We were out of bread again, so I decided to make a pizza to use more of the Costco (Laura Chenel) goat cheese and great Odoriko tomatoes from Miyashita Farms.
This is a recipe from The Cheese Board’s excellent recipe book. After precooking the crust 1.5 minutes. I put 4 oz of grated mozzarella (part skim) over the crust, then scattered very thin-sliced onion (yellow, though red is an option I didn’t have a red) actually it’s supposed to be “1/4 of a small onion” for one pizza about 12″ – 14″. Then thin-sliced tomatoes – one large and part of another large Odoriko, salted and peppered – another 2 oz of mozz, and 2 oz of goat cheese, in “almond sized” dollops scattered around the pizza.

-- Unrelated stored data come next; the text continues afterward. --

Simulation summary

Compound, Space group, System, Theory, Result
PbIn8O8, Fm-3m, (210) slab, GGA-PBEsol, surface energy γ 0.42 J m⁻²
Co3Ge7, Im-3m, -, r²SCAN, net spin moment 0.00 Bohr magnetons per atom
Pd5Si3, Amm2, -, r²SCAN, rigidity modulus 49 GPa; Young's modulus 132 GPa
Cd2GaAlSb2Te2, Pm, "bands: hse06, direction: fastest, kelvin: 300, field: 100, length: 50", ensemble Monte Carlo (on r2SCAN's valleys corrected by HSE06), electron mobility parallel to the electric field (Monte Carlo) 2800 cm²/(V s)
KSiB3, R-3m, "wavelength: 378, thickness: 2000, diameter: 50, bias: 3, gap: HSE06, bands: semilocal", AMSET (on r2SCAN's bands), electron mobility in the photodiode 245.1 cm²/(V s); hole drift mobility in the photodiode 149.5 cm²/(V s)
Li2NiSnO4, P2/m, -, r²SCAN, maximum on-site magnetic moment 1.64 Bohr magnetons; saturation magnetization 0.00 T; magnetic energy difference ΔE = E_other − EFM (lowest-energy other order) -5 meV per magnetic atom
CH2O2F2·HF, P2_1, -, r2SCAN+rVV10, bulk modulus B 14 GPa
RuOsBe2Ge2, Amm2, temperature: 300, "Boltzmann equation in PET-MAD, on a structure that the potential relaxed and DFT didn't", "average phonon thermal conductivity at 300 K from Boltzmann transport with an ML potential 13.27 W/m-K; lattice thermal conductivity (LTC) along the highest-LTC direction, MLFF-based BTE, 300 K 15.84 W/m-K; lattice thermal conductivity along the least conductive direction at 300 K (BTE, machine-learned potential) 11.75 W/m-K; ratio of maximum to minimum directional lattice thermal conductivity at 300 K from the Boltzmann transport equation with a machine learning interatomic potential 1.35; mean phonon thermal conductivity κph at 300 K for isotopically pure material (Boltzmann transport, machine-learned force field) 14.28 W/m-K; mode-averaged relative phonon linewidth ⟨Γ/ω⟩ (MLFF + BTE, 300 K) 0.59 %"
Calculations on the chlorine-on-oxygen substitutional defect in amorphous indium-gallium-zinc oxide (In:Ga:Zn molar ratio of 3:2:1) (at an O site originally bonded to Ga at 1.82 Å, Zn at 1.88 Å, In at 2.14 Å) with HSE (remark: a learned potential made the glass; not checked against measurements; one site in one model) yield an O vacancy filling energy relative to ½Cl2 (q = 0 empty, q = +1 filled, E_F at the CBM, negative if exothermic) of -1.47 eV and an O vacancy filling energy relative to ½Cl2 (q = +2 empty, q = +1 filled, E_F at the CBM, negative if exothermic) of -1.43 eV.
With optB86b-vdW, we obtain for a 5-layer stack of WSe2 in AbA CaC BcB CbC BaB stacking (sites lettered from the bottom, anions in capitals) (remark: not checked against measurements) a lattice constant set equal to that of the freestanding monolayer of 3.297 angstrom, an interlayer binding energy E_b per interface of 24.98 meV/Å², an out-of-plane potential difference (top minus bottom, in vacuum) of 50.9 mV and a P_2D (out of plane, positive upward) of 0.451 pC/m.
Calculations on a freestanding (001)-oriented HfO2 thin film 8 cation layers thick, cut from the ferroelectric orthorhombic Pca2_1 phase (polar axis c, with 2 × (O replaced by 2 F) on each face per 26 Å² cell, faces named by its polarization as cut) with r2SCAN on r2SCAN+rVV10 geometries (remark: not checked against measurements; the film left that phase as it relaxed, and what it became depends on the search; rough, as the bare film leaves this phase) yield a substitution energy per O replaced with 2 F, relative to the clean slab, with HF as reactant and H2O as by-product (negative if exothermic) of -2.570 eV.
Calculations on a substitutional Re dopant in silicon (Si) (charge +1, spin 1, about Td symmetry, nucleus: Si with 4 Si at 2.35 to 2.37 Å, 3.88 Å from the atom with the most spin, mean of 12 alike) with DD-PBE0 on HSE06 geometries (remark: the isotropic part lacks core polarization) yield a ²⁹Si a_iso of -12.9 MHz and a ²⁹Si anisotropic hyperfine parameter b (with A∥ = a + 2b) of -1.89 MHz.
Simulation summary

AlRu$_{4}$Hf$_{3}$ [Pmmm] was studied in r²SCAN+SOC, where its density of states within about 0.4 eV of the Fermi energy equals 0.340 states/eV per atom. Within PBEsol, a neutral lanthanum-on-strontium antisite (LaSr) (site 2 of 2) in LaSr$_{2}$NaS$_{4}$ [P2/m] (32 atoms per supercell, pure elements as reference) is found to have a formation enthalpy of -0.24 eV. A sheet of In$_{2}$SiS$_{2}$Se [P$\bar{1}$] (1L nanosheet) was studied in HISS (remark: doubtful), where its directionally averaged hole effective mass (harmonic mean) equals 2.414 m₀. A neutral germanium-on-silicon antisite (GeSi) in ordered Sn$_{0.125}$Ge$_{0.75}$Si$_{0.125}$ [Amm2] (32-site supercell) was studied in HSE06, where its calculated width of the largest electronic gap close to E$_{F}$ equals 0.214 eV and its calculated electronic gap between occupied and empty levels equals 0.214 eV. Within r2SCAN, Cu$_{2}$BaP$_{2}$ [I4/mmm] is found to have a lattice constant a of 3.986 Å, a length of lattice vector c of 12.12 Å, a crystallographic density D$_{x}$ of 5.630 g/cm^3, an average distance from each atom to its closest neighbor of 2.541 Å and a smallest interatomic separation of 2.340 Å. Within EV93, the (101) surface of Sc5MnCu4 [P4/mmm] (12.5 Å film) is found to have a WF of 3.09 eV. Within PBEsol+D3(BJ), the (11-20) surface of In4P3As [R3m] (4.2 Å film) is found to have a calculated E$_{g}$ (direct) of 2.048 eV. Within rVV10, Au substituting for Sn in 2H-SnS2 [P-3m1] (1 in 9) (remark: doubtful) is found to have a total magnetic moment per cell of 0.333 μB and a maximum spin magnetic moment on a single atom of 0.086 μB. Within SOGGA11-X, a neutral ytterbium-on-potassium antisite (YbK) in YbK$_{2}$CsP$_{2}$O$_{8}$ [P$\bar{3}$m1] (28-site supercell) (remark: 4f levels left out; 4f moments left out) is found to have a calculated width of the largest electronic gap close to E$_{F}$ of 6.032 eV, a calculated electronic gap between occupied and empty levels of 1.319 eV, a total magnetic moment per cell of 1 μB and a maximum spin magnetic moment on a single atom of 0.250 μB. Measurements on ZrSiO4 (amorphous) find a band gap of 6.0 eV. Within ωB97X, reidite (ZrSiO4) [I41/a] is found to have a calculated width of the largest electronic gap close to E$_{F}$ of 11.46 eV and a calculated electronic gap between occupied and empty levels of 11.46 eV. Within PBEsol, Sn$_{2}$RuLa$_{5}$ [Pbam] is found to have a density of states within about 0.4 eV of the Fermi energy of 0.901 states/eV per atom, a G$_{VRH}$ of 23.76 GPa, a VRH Young's modulus of 61.99 GPa, a Poisson's ratio (Voigt–Reuss–Hill average) of 0.304, a polycrystalline longitudinal elastic wave velocity v$_{l}$ of 3.451 km/s and a polycrystalline transverse sound velocity of 1.830 km/s. Pt substituting for Ir in Mn4IrCoSi2 [P-4m2] (1 in 4) was studied in PET-OMat-S (machine-learned potential), where its substitutional energy equals 0.42 eV.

This I baked about 6 minutes but left in the oven for a minute or more after turning it off. I brushed the edge of the crust with live oil instead of the called-for garlic oil. R missed the garlic, and thought my usual technique of an underlayment of garlic oil would have made it perfect. OK, so I should do that next time. The final step is to strew finely minced herbs over the top. These were about 1/4 cup total loosely packed parsley, thyme, marjoram, and orgegano, finely minced. The result was very good, though not the best pizza I’ve ever had.
Since R decided to join us, I added in a salad: the rest of a head of romaine, several leaves from one of our lettuces from the garden, two picholine olives each from… the Bowl I think, and 1/3 of a small avocado for each of us. I made a dressing of olive oil and red wine vinegar, salt and pepper.